Creatures of creative habit -- say, Placido Domingo, Woody Allen, Philip Roth -- do not let numbers stand in their way. How many opera roles? How many movies? How many novels? Could be, they're even consumed with self-competition.
Take the fabled tenor, for instance, who wouldn't dream of resting on his performance laurels. At 68, an age when most singers are content to browse through their scrapbooks because they hardly have a larynx left, Domingo has now advanced to his 126th role, in Handel's rarely performed Tamerlano. And please note, no one in all of opera even approaches that number - which means that he's committed to memory yet another staged three hours of music. A true marathon man. And, oh yes, he also helms the Los Angeles Opera (where he's currently appearing), as well as the one in Washington, D.C. and conducts in his spare time.
Neither is our hero afraid to veer off the tried and true Romantic path of Puccini, Verdi, even Wagner. As proof, we find him testing out the notoriously difficult terrain of Baroque singing - with all its long, breath-challenging bars of music filled with melismatic demands and other such hurdles requiring vocal agility. That's not to say this lion in winter succeeds so well at the stylistic framework imposed here. If anything, his voice sounds overly big and robust (though quite gorgeous) for the slender, immaculately focused genre of antique opera.

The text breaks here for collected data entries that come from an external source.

| 5.25 | 1.06 | 0.96 | 1.30 | 1.05 | 0.96 | 0.62 | 0.78 | 1.04 | 0.43 | 1.24 |
| 5.35 | 1.07 | 1.05 | 1.24 | 1.02 | 0.94 | 0.56 | 0.71 | 0.95 | 0.41 | 1.20 |
| 5.45 | 1.10 | 1.07 | 1.16 | 1.03 | 1.04 | 0.56 | 0.77 | 0.91 | 0.41 | 1.21 |
| 5.55 | 1.12 | 1.01 | 1.09 | 1.03 | 0.91 | 0.63 | 0.82 | 0.84 | 0.41 | 1.18 |
| 5.65 | 1.12 | 0.99 | 1.00 | 1.05 | 0.86 | 0.63 | 0.84 | 0.88 | 0.41 | 1.32 |
| 5.75 | 1.11 | 0.95 | 0.93 | 1.03 | 0.95 | 0.67 | 0.87 | 0.79 | 0.44 | 1.27 |
| 5.85 | 1.11 | 0.98 | 0.87 | 1.06 | 1.00 | 0.63 | 0.89 | 0.79 | 0.48 | 1.34 |
| 5.95 | 1.11 | 1.00 | 0.85 | 1.08 | 1.09 | 0.72 | 0.96 | 0.80 | 0.49 | 1.30 |

The radial distribution of each pair of elements in molten Ba4SnW3O14, at 1290, 1480 and 1660 K.

The number of neighbours is the integral of 4πr²ρ g(r) out to the minimum after the first peak, on the finer steps. A peak under 0.8 doesn't count, and a pair is left out unless g(r), smoothed, then falls to under 1 and under 0.6 of the peak within the range gathered.

| T (K) | Pair | Peak (Å) | Height | Minimum (Å) | Of the second round the first | Of the first round the second |
| --- | --- | --- | --- | --- | --- | --- |
| 1290 | O–O | 2.88 | 2.4 | 4.20 | 8.87 | 8.87 |
| 1480 | O–O | 2.93 | 2.4 | 4.25 | 8.78 | 8.78 |
| 1660 | O–O | 2.88 | 2.4 | 4.25 | 8.72 | 8.72 |
| 1290 | O–Sn | 2.08 | 5.0 | 2.75 | 0.22 | 3.08 |
| 1480 | O–Sn | 2.02 | 4.8 | 2.75 | 0.22 | 3.06 |
| 1660 | O–Sn | 2.02 | 4.3 | 2.85 | 0.22 | 3.06 |
| 1290 | O–Ba | 2.68 | 3.3 | 3.80 | 2.26 | 7.90 |
| 1480 | O–Ba | 2.68 | 3.2 | 3.95 | 2.34 | 8.19 |
| 1660 | O–Ba | 2.62 | 3.1 | 3.90 | 2.26 | 7.92 |
| 1290 | O–W | 1.78 | 18.1 | 2.75 | 0.95 | 4.42 |
| 1480 | O–W | 1.78 | 18.2 | 2.55 | 0.93 | 4.34 |
| 1660 | O–W | 1.78 | 17.5 | 2.65 | 0.93 | 4.35 |
| 1290 | Sn–Sn | 3.43 | 5.0 | 4.80 | 1.67 | 1.67 |
| 1480 | Sn–Sn | 3.23 | 4.7 | 5.35 | 1.86 | 1.86 |
| 1660 | Sn–Sn | 3.38 | 4.0 | 4.95 | 1.76 | 1.76 |
| 1290 | Sn–Ba | 3.88 | 3.0 | 5.65 | 6.83 | 1.71 |
| 1480 | Sn–Ba | 3.88 | 2.6 | 5.45 | 6.01 | 1.50 |
| 1660 | Sn–Ba | 3.93 | 2.6 | 5.45 | 5.86 | 1.47 |
| 1660 | Sn–W | 3.78 | 1.6 | 4.80 | 2.13 | 0.71 |
| 1290 | Ba–Ba | 4.53 | 1.9 | 5.75 | 6.31 | 6.31 |
| 1660 | Ba–Ba | 4.42 | 1.9 | 5.85 | 6.30 | 6.30 |
| 1290 | Ba–W | 3.73 | 3.6 | 5.50 | 5.25 | 7.01 |
| 1480 | Ba–W | 3.88 | 3.5 | 5.65 | 5.34 | 7.12 |
| 1660 | Ba–W | 3.68 | 3.4 | 5.45 | 5.07 | 6.76 |

## Diffusion

The mean squared displacement of O, in Å²:

| Time (ps) | 1290 K | 1480 K | 1660 K |
| --- | --- | --- | --- |
| 0.1 | 0.40 | 0.48 | 0.54 |
| 0.2 | 0.73 | 0.92 | 1.05 |
| 0.3 | 0.97 | 1.26 | 1.46 |
| 0.4 | 1.16 | 1.53 | 1.82 |
| 0.7 | 1.55 | 2.15 | 2.64 |
| 1.2 | 1.99 | 2.90 | 3.70 |
| 1.9 | 2.55 | 3.80 | 4.91 |
| 3.1 | 3.40 | 5.07 | 6.71 |
| 5.0 | 4.52 | 6.82 | 8.96 |
| 7.5 | 5.71 | 8.80 | 11.32 |
| 10.0 | 6.83 | 10.73 | 13.29 |
| 12.5 | 7.83 | 12.43 | 15.29 |
| 15.0 | 8.72 | 13.92 | 16.93 |
| 17.5 | 9.57 | 15.23 | 18.62 |
| 20.0 | 10.27 | 16.49 | 20.06 |

The mean squared displacement of Sn, in Å²:

| Time (ps) | 1290 K | 1480 K | 1660 K |
| --- | --- | --- | --- |
| 0.1 | 0.18 | 0.21 | 0.24 |
| 0.2 | 0.40 | 0.49 | 0.57 |
| 0.3 | 0.56 | 0.71 | 0.84 |
| 0.4 | 0.66 | 0.87 | 1.06 |
| 0.7 | 0.87 | 1.23 | 1.53 |
| 1.2 | 1.06 | 1.66 | 2.14 |
| 1.9 | 1.34 | 2.16 | 2.94 |
| 3.1 | 1.73 | 2.98 | 4.24 |
| 5.0 | 2.35 | 4.30 | 6.36 |
| 7.5 | 3.21 | 6.05 | 9.05 |
| 10.0 | 3.75 | 7.89 | 11.27 |
| 12.5 | 4.18 | 10.13 | 13.85 |
| 15.0 | 5.10 | 12.06 | 15.12 |
| 17.5 | 5.20 | 13.40 | 17.32 |
| 20.0 | 5.92 | 16.18 | 18.23 |

The mean squared displacement of Ba, in Å²:

| Time (ps) | 1290 K | 1480 K | 1660 K |
| --- | --- | --- | --- |
| 0.1 | 0.18 | 0.21 | 0.23 |
| 0.2 | 0.42 | 0.51 | 0.57 |
| 0.3 | 0.56 | 0.70 | 0.82 |
| 0.4 | 0.66 | 0.85 | 1.01 |
| 0.7 | 0.84 | 1.15 | 1.44 |
| 1.2 | 1.00 | 1.48 | 1.98 |
| 1.9 | 1.22 | 1.85 | 2.67 |
| 3.1 | 1.56 | 2.41 | 3.77 |
| 5.0 | 2.02 | 3.25 | 5.37 |
| 7.5 | 2.59 | 4.24 | 7.48 |
| 10.0 | 3.13 | 5.34 | 9.37 |
| 12.5 | 3.50 | 6.41 | 11.02 |
| 15.0 | 4.08 | 7.47 | 12.44 |
| 17.5 | 4.49 | 8.92 | 14.21 |
| 20.0 | 4.93 | 10.40 | 15.74 |

The mean squared displacement of W, in Å²:

| Time (ps) | 1290 K | 1480 K | 1660 K |
| --- | --- | --- | --- |
| 0.1 | 0.11 | 0.13 | 0.14 |
| 0.2 | 0.30 | 0.35 | 0.40 |
| 0.3 | 0.44 | 0.54 | 0.63 |
| 0.4 | 0.54 | 0.68 | 0.81 |
| 0.7 | 0.70 | 0.94 | 1.20 |
| 1.2 | 0.85 | 1.20 | 1.66 |
| 1.9 | 1.04 | 1.53 | 2.19 |
| 3.1 | 1.36 | 2.03 | 3.01 |
| 5.0 | 1.81 | 2.77 | 4.12 |
| 7.5 | 2.29 | 3.71 | 5.38 |
| 10.0 | 2.84 | 4.78 | 6.56 |
| 12.5 | 3.35 | 5.85 | 7.81 |
| 15.0 | 3.75 | 6.77 | 8.72 |
| 17.5 | 4.29 | 7.70 | 9.72 |
| 20.0 | 4.66 | 8.57 | 10.41 |

D is a sixth of the slope between a tenth and four tenths of the run, with an error from resampling the atoms. The table has it in 10⁻⁵ cm²/s, which is a tenth of an Å²/ps.

| Element | 1290 K | 1480 K | 1660 K |
| --- | --- | --- | --- |
| O | 0.64 ± 0.04 | 1.07 ± 0.07 | 1.23 ± 0.09 |
| Sn | 0.38 ± 0.06 | 1.30 ± 0.39 | 1.33 ± 0.33 |
| Ba | 0.32 ± 0.04 | 0.78 ± 0.11 | 1.13 ± 0.14 |
| W | 0.32 ± 0.05 | 0.65 ± 0.12 | 0.71 ± 0.07 |

## Ionic conductivity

Not so his cast-mates, who are all singing paragons of that era's performance style - as well as being young, beautiful and gifted. Domingo sang the doomed Turkish sultan, Bajazet, who is taken prisoner by the Tartar emperor, Tamerlano. In the mix are love quadrangles, with princesses betrothed and betrayed - the usual malarkey of opera librettos old and older.

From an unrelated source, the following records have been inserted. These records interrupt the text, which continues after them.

# Adsorption of small molecules: MgGa2Ge20, polymorph F1

MgGa2Ge20 is treated as an alloy, with no charges.

## Set-up

The slabs are cut from F1-1, the ordering of polymorph F1 that stands for the most weight at 300 K, 98%. Its indices are those of the surface energies.

The adsorption energy is E = E_both − E_slab − E_molecule, which is negative where the molecule binds. It bears on how the crystal takes to air, and on its use as a sensor or a catalyst.

The face is (001), on its best cut. It is the upper side of the (001) slab, whose other side differs and isn't searched. It is in a slab of 92 atoms whose surface cell is 8.11 by 8.11 Å at 60.0°, with one molecule in it. The sites are searched in PET-MAD, an open machine-learned potential trained on r²SCAN, with the D3 dispersion correction added. In each try the molecule is turned at random, lowered at a random place until it touches, and relaxed together with 16 of the slab's atoms. Those over 4 Å under the top are held. Water is also started split, as OH and H. A molecule counts as split if its own bonds have changed. After each try the molecule is taken away and the face relaxed again. If that lies over 0.05 eV under the clean face, the molecule has also set off a change of the face, and E_slab is the changed face's energy. A try doesn't count if it gains over 6 eV, if it only swaps an H with the slab, or if the molecule or a piece of it ends over 4.5 Å from the slab.

## The search

PET-MAD returned −442.8141 eV for the clean slab, and the following for the molecules alone.

| Molecule | Energy (eV) | Bonds (Å) |
| --- | --- | --- |
| H₂O | −15.3019 | O–H 0.96, O–H 0.96 |
| CO₂ | −24.7570 | C–O 1.16, C–O 1.16 |
| CO | −16.0395 | O–C 1.13 |
| NH₃ | −20.7768 | N–H 1.01, N–H 1.01, N–H 1.01 |

### H₂O

The contacts are the shortest distance from each of the molecule's elements to the slab, and name the molecule's atom first. The height is its mean above the face's outermost atom.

But the cast's noteworthiness aside, it is the production - directed by Chas Rader-Shieber, designed by David Zinn - that grabbed attention, along with Christopher Akerlind's moody side-lighting, and was so much fun to watch.
It immediately put me in mind of Neil LaBute's In the Company of Men, an office intrigue. Here, in contemporary street wear -- with men in suits and ties -- characters strutted around importantly, conspiratorially, sometimes slinging jackets over their shoulders in a gesture of casual confidence. The women were executive-glamorous in black and white; one of them, especially, looked like an Eve Arden throwback. Only Domingo, as Bajazet, and his daughter Asteria were in colorful, gilt-threaded robes.
So just when the style of music harkens to 18th century opera seria (one solo number after another ad infinitum), the updated social mode twists our heads around. Lo and behold, we see it through today's prism.
How startling it was to witness Tamerlano, an emperor, mind you, portrayed by the tall, thin, testosteronic and bald Bejun Mehta, taking charge of his "office," nimbly leaping around in his dark, narrow suit, issuing CEO-like commands. Somehow it sounded right for a countertenor to portray this high-strung character. And even though Tamerlano's cohort, Andronico is mezzo soprano Patricia Bardon (singing the trouser role superbly), they show opposite sides of the male spectrum: Tamerlano as external and flighty, Andronico internal and caught in a sorrow warp.
Nothing less than stunning was Sarah Coburn, Bajazet's daughter Asteria. With a voice equal to her fairytale princess face and form and a limitless technique she is simply stellar. So too were Jennifer Holloway, as Irene, and Ryan McKinny, as Leone, standouts. William Lacey, with the old-instrument-enhanced orchestra (a long-necked theorbo stuck out from the pit), led his players vigorously in the uptempo music and with deliberation in the slow, mournful parts.
But, as he noted in the program, Handel's score goes on by the yard (it's easily almost five hours long as written). And since modern audiences have a way of diminishing as an evening wears on, wouldn't it make sense to cut the whole thing down to an intermissionless 90 minutes? Especially since a good two hours are already lopped off?